The credit crisis that exploded last month left a blast crater in an already sinking economy, and some of the victims emerged to tell their tales Wednesday.
Thousands of finance jobs were lost from the New York epicenter, where Wall Street firms folded en masse, to the West Coast, where two major banks were closed.
Sales at Ford, Chrysler and other automakers plummeted by a third as customers and dealers reported being unable to get loans — threatening the already teetering finances of Detroit’s Big Three.
U.S. manufacturing — which was kept afloat by robust exports earlier this year — sank into recession as companies shut off orders, an industry group reported, while Washington’s airport authority and other municipalities and corporations said they had to postpone projects financed by bonds.
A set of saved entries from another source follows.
Estimates for ideal, clean interfaces

Formula & Method & Remark & Result \\
\hline
RuAl(110) deposited on TaC(110) & estimated r²SCAN+rVV10 & this method has passed no lab check, and failed one on pairs that react & ideal work of separation (W$_{sep}$) 4.53 J m-2 \\
hexagonal VP(10$\bar{1}$0)/hexagonal GaS(0001) junction & estimated r²SCAN+rVV10 & this method failed a lab check: work of separation & separation work 0.24 J m-2 \\
L12-ordered CuAu$_3$(110)/orthorhombic Pb$_3$O$_4$(100) junction & estimated r²SCAN+rVV10 & this method failed a lab check: work of separation & separation work 1.12 J m-2 \\
CsCl-type VTc(111)/rhombohedral KErTe$_2$(0001) junction & estimated r²SCAN+rVV10 & this method failed a lab check: work of separation & separation work 0.7 J m-2 \\
Pnma Pt2Ge3(100) on Fm-3m Co2FeGa(111) & estimated r²SCAN+rVV10 & - & separation work 4.17 J m-2 \\
cubic InP(111)B on top of orthorhombic Ag2BaSnSe4(010) & estimated r²SCAN+rVV10 & - & separation work 0.8 J m-2 \\
Ca(001) deposited on NiSi(111) & estimated r²SCAN+rVV10 & this method has passed no lab check, and failed one on pairs that react & ideal work of separation (W$_{sep}$) 2.35 J m-2 \\
Ir(111) deposited on LiTaO$_3$(11$\bar{2}$0) & estimated r²SCAN+rVV10 & this method failed a lab check: a work of adhesion's change between two substrates & ideal work of separation (W$_{sep}$) 1.37 J m-2 \\
α-Li$_2$O(111)/monoclinic Ba$_2$ZnO$_3$(010) junction & estimated r²SCAN+rVV10 & - & separation work 0.53 J m-2 \\
α-BaCu$_2$Se$_2$(001)/rhombohedral ZnPdF$_6$(0001) junction & estimated r²SCAN+rVV10 & - & separation work 2.49 J m-2 \\
cubic YZn(110)/cubic Laves phase YNi$_2$(111) junction & estimated r²SCAN+rVV10 & - & separation work 2.65 J m-2 \\
Pm-3m YPt3(110) on P4/nmm LaCuOS(001) & estimated r²SCAN+rVV10 & this method failed a lab check: work of separation & separation work 2.57 J m-2 \\
cubic ZrIr$_3$(111)/hexagonal La(0001) junction & estimated r²SCAN+rVV10 & - & separation work 3.65 J m-2 \\
Ag(111) deposited on MgGa$_2$O$_4$(001) & estimated r²SCAN+rVV10 & this method failed a lab check: a work of adhesion's change between two substrates & ideal work of separation (W$_{sep}$) 0.64 J m-2 \\
TiN(001) deposited on NaCl(110) & estimated r²SCAN+rVV10 & this method failed a lab check: a work of adhesion's change between two substrates & ideal work of separation (W$_{sep}$) 0.43 J m-2 \\
monoclinic PbTi$_3$O$_7$(101)/cubic PbSe(111) junction & estimated r²SCAN+rVV10 & - & separation work 0.4 J m-2 \\
double perovskite Ca$_3$WO$_6$(001)/orthorhombic SrHfO$_3$(010) junction & estimated r²SCAN+rVV10 & - & separation work 2.91 J m-2 \\
Ta(110) deposited on C-terminated WC(0001) & estimated r²SCAN+rVV10 & this method has passed no lab check, and failed one on pairs that react & ideal work of separation (W$_{sep}$) 8.33 J m-2 \\
rutile-type RuO$_2$(110)/cubic YP(100) junction & estimated r²SCAN+rVV10 & - & separation work 1.79 J m-2 \\
orthorhombic Bi$_2$TeO$_6$(010)/cubic ZnS(100) junction & estimated r²SCAN+rVV10 & - & separation work 1.64 J m-2 \\
Pbam Bi2Al4O9(010) on Pa-3 SrN2O6(110) & estimated r²SCAN+rVV10 & - & separation work 0.3 J m-2 \\
rutile-type RuO$_2$(100)/tetragonal MgH$_2$(110) junction & estimated r²SCAN+rVV10 & this method failed a lab check: work of separation & separation work 2.27 J m-2 \\
cubic ThN(100)/CsCl-type YAg(111) junction & estimated r²SCAN+rVV10 & - & separation work 1.88 J m-2 \\
rhombohedral NaInSe$_2$(10$\bar{1}$4)/orthorhombic P$_2$O$_5$(100) junction & estimated r²SCAN+rVV10 & - & separation work 0.25 J m-2 \\
tetragonal Ni$_3$P(100)/tetragonal Ta$_2$Ni(211) junction & estimated r²SCAN+rVV10 & - & separation work 5.18 J m-2 \\
cubic FeCo(110)/chalcopyrite CuBS$_2$(101) junction & estimated r²SCAN+rVV10 & this method failed a lab check: work of separation & separation work 2.07 J m-2 \\
hexagonal BaAg$_5$(0001)/hexagonal Cr$_2$AlC(0001) junction & estimated r²SCAN+rVV10 & - & separation work 3 J m-2 \\
tetragonal Y$_2$BiO$_2$(001)/tetragonal Ba$_4$Sb$_2$O(001) junction & estimated r²SCAN+rVV10 & this method failed a lab check: work of separation & separation work 0.94 J m-2 \\
rhombohedral Y$_2$C(0001)/zircon-type YVO$_4$(100) junction & estimated r²SCAN+rVV10 & this method failed a lab check: work of separation & separation work 2.08 J m-2 \\
R-3m PdCoO2(01-12) on P-3m1 HfS2(0001) & estimated r²SCAN+rVV10 & this method failed a lab check: work of separation & separation work 0.61 J m-2 \\
Be(0001) deposited on bixbyite-structured In$_2$O$_3$(110) & estimated r²SCAN+rVV10 & this method failed a lab check: a work of adhesion's change between two substrates & ideal work of separation (W$_{sep}$) 2.56 J m-2 \\
hexagonal NiAs(10$\bar{1}$0)/tetragonal InBi(001) junction & estimated r²SCAN+rVV10 & - & separation work 0.75 J m-2 \\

“Welcome to the recession,” said Daniel North, chief economist for credit insurer Euler Hermes ACI. “The combined weight of high energy prices and a ruined housing market is now being compounded by the ever-worsening conditions in the credit markets.”
Every industry from manufacturing and housing to services was hit by record declines last month in a credit manager’s index that Mr. North compiles, with businesses using words like “tough” and “brutal” to describe conditions in their areas, he said.
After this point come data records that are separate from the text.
Approximate values: calculated results with some random noise added.

This section concerns Pt_Si-Li_i in diamond cubic Si, whose Eb (Fermi energy at the valence band edge, isolated defects minus complex) in approximate DFT-HSE06 is about -0.25 eV.
Our approximate DFT-HSE06 estimate of the Eb ((Ta_Hf-H_i)^-6 from Ta_Hf^-5 + H_i^-1, isolated defects minus complex) for Ta_Hf-H_i in ferroelectric orthorhombic HfO2 (remark: some electrons of Ta_Hf–H_i(-6) may be the host's own; Ta_Hf–H_i(-6) may not be converged; some electrons of Ta_Hf(-5) may be the host's own; Ta_Hf(-5) may not be converged) is about 0.0 eV.
The short answer is that the approximate DFT-HSE06 Eb (Fermi level at the host's own trapped hole's level, isolated defects minus complex) for F on O's site next to Zr on Hf's site in HfO2 (Pca21) is -0.53 eV.
Modelling v_La-v_O in rhombohedral AlLaO3 (R-3c) with approximate DFT-HSE06, one finds that the Eb ((v_La-v_O)^-3 from v_La^-3 + v_O^0, isolated defects minus complex) is about -0.1 eV.
Question: For C on Al's site next to Mg on Al's site in alpha-Al2O3 (R-3c), what is the Eb ((C_Al-Mg_Al)^+1 from C_Al^+1 + Mg_Al^0, isolated defects minus complex) in approximate PBE0? Answer: 0.9 eV.
The approximate PBE0 data give the Eb ((Ti_In-v_In)^-2 from Ti_In^+1 + v_In^-3, isolated defects minus complex) for Ti_In-v_In in bixbyite In2O3 as about 1.81 eV.
With approximate DFT-HSE06, the Eb ((Al_Si-C_i)^-1 from Al_Si^-1 + C_i^0, isolated defects minus complex) for Al on Si's site next to interstitial C in diamond cubic Si (Fd-3m) (remark: Al_Si–C_i can rearrange into a lower defect) is 0.19 eV.

Estimates for ideal, clean interfaces

According to ML-r2SCAN+rVV10, an α-MoGe$_{2}$(001)/rock-salt ThP(100) stack has a work of interfacial separation of 2 J m⁻².
According to ML-r2SCAN+rVV10, a rhombohedral Sr$_{2}$NI(11$\bar{2}$0)/tetragonal BiOBr(001) stack has a work of interfacial separation of 0.4 J m⁻².
At the ML-r2SCAN+rVV10 level, a fcc Pd(100)/CsCl-type NdZn(111) stack shows a work of interfacial separation of 4.1 J m⁻².
According to ML-r2SCAN+rVV10, a C15 NdPt$_{2}$(100)/trigonal Co$_{2}$AlSi$_{2}$(01$\bar{1}$1) stack has a work of interfacial separation of 3.2 J m⁻².
According to ML-r2SCAN+rVV10, a fcc Ag(111)/cubic HfC(100) stack has a work of interfacial separation of 1.6 J m⁻².
At the ML-r2SCAN+rVV10 level, Pm-3m CoGa(110) on Pm-3m LaCd(110) shows a work of interfacial separation of 2.6 J m⁻².
At the ML-r2SCAN+rVV10 level, a rhombohedral NaInSe$_{2}$(11$\bar{2}$0)/orthorhombic BaMgF$_{4}$(010) stack shows a work of interfacial separation of 0.6 J m⁻².
At the ML-r2SCAN+rVV10 level, a Ti(0001)/ZrC(110) (rock salt type) stack (remark: this method has passed no lab check, and failed one on pairs that react) shows a work of separation (WoS) of 4.9 J m⁻².
At the ML-r2SCAN+rVV10 level, a tetragonal Hf$_{5}$Te$_{4}$(100)/cubic Rb$_{2}$S(110) stack (remark: this method failed a lab check: work of separation) shows a work of interfacial separation of 0.6 J m⁻².
According to ML-r2SCAN+rVV10, a trigonal IrGe$_{4}$(0001)/cubic HfO$_{2}$(111) stack (remark: this method failed a lab check: work of separation) has a work of interfacial separation of 0.9 J m⁻².
At the ML-r2SCAN+rVV10 level, an α-Ga(100)/rhombohedral Sb(0001) stack shows a work of interfacial separation of 0.6 J m⁻².
At the ML-r2SCAN+rVV10 level, a cubic ZrIr$_{3}$(111)/α2-Ti$_{3}$Al(0001) stack shows a work of interfacial separation of 5.7 J m⁻².
According to ML-r2SCAN+rVV10, R-3m Bi4Se3(0001) on I4/m Zr5Te4(110) has a work of interfacial separation of 0.7 J m⁻².
At the ML-r2SCAN+rVV10 level, a hexagonal Ti(10$\bar{1}$0)/rock-salt InTe(111) stack shows a work of interfacial separation of 2.9 J m⁻².
According to ML-r2SCAN+rVV10, Ti(0001) on Si3N4(10−10) (β-silicon nitride structure) (remark: this method failed its lab check) has a work of separation (WoS) of 4 J m⁻².
According to ML-r2SCAN+rVV10, Pm-3m YAg(100) on I4/mcm Co2B(110) has a work of interfacial separation of 4.8 J m⁻².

“No one will lend for fear that the financial system is on the verge of a meltdown,” he said. “The credit markets need a big shot of confidence to be unclogged.”
Ford Motor Co. reported a 34 percent plunge in September sales from a year ago, while Chrysler sales tumbled 33 percent and Japan’s big three automakers — Toyota, Honda and Nissan — reported similar drops. GM bucked the trend with a milder 16 percent decline, thanks to its offer of employee pricing on cars.
“It was tantamount, really, to a natural disaster,” said George Pipas, a Ford sales analyst, adding that sales were “extremely weak” at the end of the month when the impact from the credit crisis on Wall Street filtered down to Main Street.
Nine in 10 auto sales are financed with loans, which have become harder to get. Many consumers who hoped to use home-equity loans to purchase cars have seen their credit lines reduced or shut down. Even consumers with good credit ratings have been reluctant to buy cars in the uncertain economic environment, the car companies said.
Surging borrowing costs may cause a 40 percent increase in dealer closures this year as auto companies encounter difficulty securing short-term financing for their inventories of new cars, according to the National Automobile Dealers Association.